We came here as a family when I was an angst ridden teenager. I came as a student and then as a adult and then as a student worker (different breed of adult clearly) and now as an adult with a family, two tiny people in tow. It’s one of my thin places. One of those places where I breathe a sigh of relief that God is real and loves me very much. 

It’s a place that reminds me of the things I am certain of. The love of the Maker of this world. The wonder of God becoming human in Jesus. The crazy death on a cross to bring me back into relationship with God. The rising again meaning new life is certain, death has no sting and there is hope in this world. There is so so much beyond those truths that I am uncertain about, so much diversity of opinions, so much confusion about the mess and pain in this life. I naturally dwell more in the confusion. I dwell more in the lands of fog and tiredness. It is good to remember there is more. 

Word Alive has lifted me once more up above the fog. I’ve been reminded of the love of a shepherd who will not let his sheep go. I’ve been reminded that he is committed to me, that he is big and amazing and yet full of tender compassion for me.

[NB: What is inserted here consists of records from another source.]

Computed values

monoclinic barium titanate (BaTiO3) in No. 12, (100) surface, thickness t = 12.9 Å by HISS → electron affinity 0.87 eV; vs expt.: BaTiO3 (phase not stated): electron affinity = 3.82 eV (conduction band minimum relative to vacuum)
barite (barium sulfate), (001) surface, thickness t = 7.1 Å by vdW-DF3-opt2 → electron affinity 1.96 eV
monoclinic Ba2BiSbO6(010), thickness t = 12.0 Å by hybrid DFT (HSE06) → electron affinity 2.91 eV
tetragonal lead iron tantalate (Pb2FeTaO6) in No. 87, (100) surface, thickness t = 11.2 Å by r2SCAN+rVV10 (remark: not the ground state) → electron affinity 4.36 eV
monoclinic ordered Hf0.4Zr0.6S1.4Se0.6 in No. 8, sheet, layer count 1 by MS0 → electron affinity 5.07 eV
monoclinic B1 N2 Sc1(001) in No. 12, thickness t = 14.6 Å by DFT (r2SCAN) → electron affinity 4.22 eV
P1 S2 Se1 Zn1, sheet by HLE16 → electron affinity 5.12 eV
Bi1 In1 S1, tellurium incorporated on the sulfur sublattice in a sheet, substitution level 1/12 by DFT (PBEsol) → electron affinity 3.60 eV
orthorhombic O2 Pd1 Rb2(010) in No. 71, thickness t = 9.2 Å by HSE12s → electron affinity 2.46 eV
orthorhombic ordered BaSe0.5Te0.5(010) in No. 59, thickness t = 10.2 Å by DFT (LDA) → electron affinity 2.12 eV
tetragonal C1 Si7(100) in No. 121, thickness t = 10.3 Å by TASK → electron affinity 4.43 eV
rhombohedral Mg2 Pb3 S4 Se1(11-20) in No. 166, thickness t = 6.0 Å by LAK → electron affinity 4.24 eV
monoclinic Al1 As3 Ga2(100) in No. 5, thickness t = 6.0 Å by hybrid DFT (HSE06) → electron affinity 4.65 eV
tetragonal ordered In0.8Ga0.2As(100) in No. 82, thickness t = 19.0 Å by DFT (PBEsol) → electron affinity 4.03 eV
SrTcO3 in C2/m, (100) surface, 18.2 Å film by HLE17 → electron affinity 4.47 eV
monoclinic barium molybdate (BaMoO4) in No. 11, (001) surface, thickness t = 22.4 Å by HISS+SOC → electron affinity 0.91 eV
In1 Se1 Tl1, (100) film, thickness t ≈ 11 Å (ordered-cell indices), K substitution at the outermost Tl sites by DFT (r2SCAN) → electron affinity 1.80 eV
monoclinic ordered In0.25Ga0.75Se0.75S0.25 in No. 6, sheet, N = 2 layers by TASK (remark: doubtful) → electron affinity 3.42 eV
monoclinic Al1 Cd1 Cu1 Te3(010) in No. 8, thickness t = 4.3 Å by DFT (PBEsol) → electron affinity 3.33 eV
Ge5S2Se2Te in Cm, (010) surface, 3.9 Å film by DFT (PBEsol) → electron affinity 3.96 eV
rhombohedral nickel dioxide (NiO2) in No. 166, sheet, N = 4 layers by rVV10 → electron affinity 7.25 eV
rhombohedral ordered ZnS0.5Te0.5(11-20) in No. 160, thickness t = 6.1 Å by WC → electron affinity 3.69 eV
orthorhombic Mo1 Se1 Te1 in No. 58, sheet, N = 3 layers by r2SCAN+D3(BJ) → electron affinity 3.95 eV
tetragonal zinc oxide (ZnO) in No. 87, (110) surface, thickness t = 5.8 Å by DFT (r2SCAN) → electron affinity 3.88 eV; vs expt.: ZnO (P63mc): electron affinity = 4.2 eV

I’ve been reminded that he’s got our family in his hands, he is in charge of the universe and knows what he is doing. 

It has been lovely to get away from normal routines, to not have daily jobs in my head, to enjoy the friendship emerging between the boys, to delight in them having more Daddy time than usual. It has been great hanging out with friends and seeing old friends again. Most of all though it has been insanely refreshing to hear God speak again and enjoy his crazy never stopping, never giving up love for you and me. 

Phew. I hope to head back to normality tomorrow holding on tight to the One who holds onto me and will never let go.